Coming from a family of lawyers, James Harrison knew from an early age he wanted to take a different path. After studying property economics at university, he spent eight years with Mirvac, and last year joined Growland to oversee their upcoming projects.
He spoke to SCHWARTZWILLIAMS about what has brought him to this point in his career, and what makes him a good property developer.
How did you get into the property development?
I come from a family of lawyers and growing up I realised that this path wasn’t for me. Instead I studied Property Economics at the University in Sydney before starting with Mirvac as a 21-year old. Following this, I moved to Perth to make the most of the mining/property boom.
I have spent the majority of my career to date at Mirvac which I consider the best property education one can be fortunate enough to receive. Taking the lead on Growland’s projects is a new challenge I am meeting head on.
What do you love most about your job?
I think the variety is key. It’s rare to come home and tell my partner I’ve had a boring day. The milestones in development are also a highlight. Whether it is obtaining a big approval, a successful sales launch or completion on a project there are many reasons to celebrate or commiserate along the journey. It’s also great to drive past or inspect a finished project and know you have contributed to its creation.
What makes a good developer?
I think a good developer is someone who can read the play and be versatile. Whether it is assessing market cycles, understanding how to manage your contacts at council, or preparing your marketing collateral to hit your target market on the head, there is never a one size fits all approach in property. Some of this comes down to instinct.
Obviously being able to juggle multiple items at once and getting the most out of your internal and external teams is crucial in supporting you to achieve this.
What projects are you currently working on?
At Growland we have a diverse and growing portfolio. Being across all our projects, these range from 1,000 apartments in our flagship project in Footscray, to more high-end boutique apartments on St Kilda Road and Highett. We have recently secured our first land subdivisions in growth areas like Tarneit and Plumpton of varying scale from anywhere between 100 to 1,000 lots.
Can you tell us a little about Growland?
Growland is virtually a property start-up company that was only established a few years ago, by an architect and a successful entrepreneur. As such, we are not bound by historical projects and standards. Rather we seek to produce new ideas and raise the bar further each time, producing places people will genuinely enjoy living in.
At Footscray for example, we are providing Australia’s only 400m Olympic running track within our podium skypark, and a bowling alley.

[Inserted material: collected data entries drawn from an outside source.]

Surrogate-model predictions

bixbyite In2O3, nearest-neighbour pair of B on the In sublattice and C on the O sublattice by ML-predicted HSE06 -> pair binding energy for a Fermi level at mid-gap 2.45 eV
zinc-blende ZnS [F-43m], complex of Cl in place of one S atom and a Ge_Zn substitution by estimated HSE06 -> binding energy (positive if they attract) (Cl_S(+1) + Ge_Zn(+2) → Cl_S–Ge_Zn(+3)) -1.2 eV
HfZrO4 [Pc], In on Zr's site next to interstitial K, an ordered alloy by surrogate HSE06 -> binding energy (positive if they attract) (In_Zr(-1) + K_i(+1) → In_Zr–K_i(0)) 0.4 eV
Pt [Fm-3m], S_Pt–V_Pt complex, fcc by estimated r2SCAN -> long-range migration barrier 0.91 eV
4H-SiC, In on Si's site next to O on C's site by ML-predicted HSE06 (remark: shallow levels aren't counted) -> E(+1/0) − E_VBM 2.58 eV
monoclinic HfO2 [P21/c], single As atom replacing O with an extra F atom between lattice sites as its nearest neighbour by ML-estimated HSE06 -> binding energy of the pair in charge state +4 2.61 eV
zinc-blende GaAs [F-43m], Hf_Ga-Ga_i complex by ML-predicted HSE06 -> complex binding energy, Hf_Ga(+1) + Ga_i(+3) → Hf_Ga–Ga_i(+4) -0.74 eV
diamond-cubic Ge [Fd-3m], C on Ge's site next to interstitial vanadium (V, which isn't a vacancy) by ML-predicted HSE06 (remark: shallow levels aren't counted) -> E(0/+) - E_VBM 0.49 eV
wurtzite AlN [P63mc], nearest-neighbour configuration of Zr occupying one Al site and substitutional Sr on the Al site by ML-HSE06 -> binding energy of the complex formed via Sr_Al(+1) + Zr_Al(+1) → Sr_Al–Zr_Al(+2) -0.08 eV
silicon, nearest-neighbor pair of a lutetium atom occupying a silicon site and a boron atom occupying a silicon site by ML-HSE06 (remark: shallow levels aren't counted) -> +1/0 thermodynamic level (from VBM) 0.12 eV
bixbyite Sc2O3, complex of substitutional Re on the Sc sublattice and W at a Sc site by ML-estimated HSE06 -> pair binding energy (Re_Sc(-1) + W_Sc(-1) → Re_Sc–W_Sc(-2)) 1.09 eV
rock-salt MgO, Y on Mg's site next to interstitial K by ML-estimated HSE06 -> binding energy (attraction positive) for Y_Mg(0) + K_i(+1) → Y_Mg–K_i(+1) 0.07 eV
cubic Y2O3 [Ia-3], Al on Y's site next to S on O's site by ML-predicted HSE06 (remark: shallow levels aren't counted) -> transition level above valence band (+2/0) 1.97 eV
cubic GaP, B at a Ga site next to a Mn_i interstitial by ML-HSE06 -> equilibrium binding energy at mid-gap 0.41 eV
α-Al2O3, W on Al's site next to interstitial O by ML-estimated HSE06 -> binding energy of the +3 complex 0.09 eV
rhombohedral LaAlO3, F_O substitution paired with lithium replacing an aluminum atom by ML-HSE06 -> binding energy (positive if they attract) (F_O(+1) + Li_Al(-2) → F_O–Li_Al(-1)) 0.84 eV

Estimated by a model fitted to DFT

Q: What does ML-predicted r2SCAN+rVV10 give for tetragonal TiGa3(112) deposited on hexagonal GaN(11-20) (remark: this method failed a lab check: work of separation)?
A: The interfacial work of separation is 2.39 J m⁻².

Q: What does ML-predicted r2SCAN+rVV10 give for cubic MgPd(100) deposited on hexagonal TaSi2(0001)?
A: The interfacial work of separation is 3.48 J m⁻².

Q: What does ML-predicted r2SCAN+rVV10 give for Ag(111) on a ZnAl2O4(001) substrate (remark: this method failed a lab check: a work of adhesion's change between two substrates)?
A: The interfacial work of separation is 0.72 J m⁻².

Q: What does ML-predicted r2SCAN+rVV10 give for tetragonal CoSn2(110) deposited on orthorhombic PdF4(010) (remark: this method failed a lab check: work of separation)?
A: The interfacial work of separation is 4.52 J m⁻².

Q: What does ML-predicted r2SCAN+rVV10 give for cubic HfB12(110) deposited on cubic Bi2Sn2O7(110) (remark: this method failed a lab check: work of separation)?
A: The interfacial work of separation is 2.33 J m⁻².

Q: What does ML-predicted r2SCAN+rVV10 give for orthorhombic Ir2Si(010) deposited on cubic LuS(100)?
A: The interfacial work of separation is 3.09 J m⁻².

Where other developments have used this space for plant and equipment, we have reconfigured the design – bringing it to life so residents have a safe and innovative way to maintain work life balance and be proud of their apartment lifestyle.
Do you have any advice for a young person entering the property industry?
I think patience and staying humble are virtues. Quite often graduate members want to take over the world in their first six months rather than doing the remedial tasks some of us had to do for years.
The stakes are high in this game and so when it all pays off you need to remember every project may not be a winner. Experience and surrounding yourself with the right team and experts will greatly increase your chances of achieving overall success.
What changes would you like to see over the next two to five years in the industry?
I think continuing to raise the standard of apartment product and therefore apartment living is key. There were too many projects for a long period based purely on yield and returns. Whilst these are critical to a sustainable operation, building a revered brand by not cutting corners and delivering what buyers expect plus more, is key.
We also need to ensure the construction quality remains high so that we are not left with eyesores or buildings quickly dilapidating which will only further harm the industry 10 years from now. The Melburnian on St Kilda Road is a great example of a building that is more than a decade old but looks like it was only recently completed.
Where do you live now?
Abbotsford. I love having the Convent and Yarra River as my backyard. There is never any shortage of interesting characters too, which keeps life interesting.
What is your dream home, anywhere in the world?
The obvious choices are NYC or London. But for me international destinations are great to visit but at the end of the day I genuinely believe Melbourne does have the highest liveability on earth. The sporting events, food and beverage, great transport options and reasonable property prices (compared to say Sydney) mean there is never too much to complain about in fantastic city.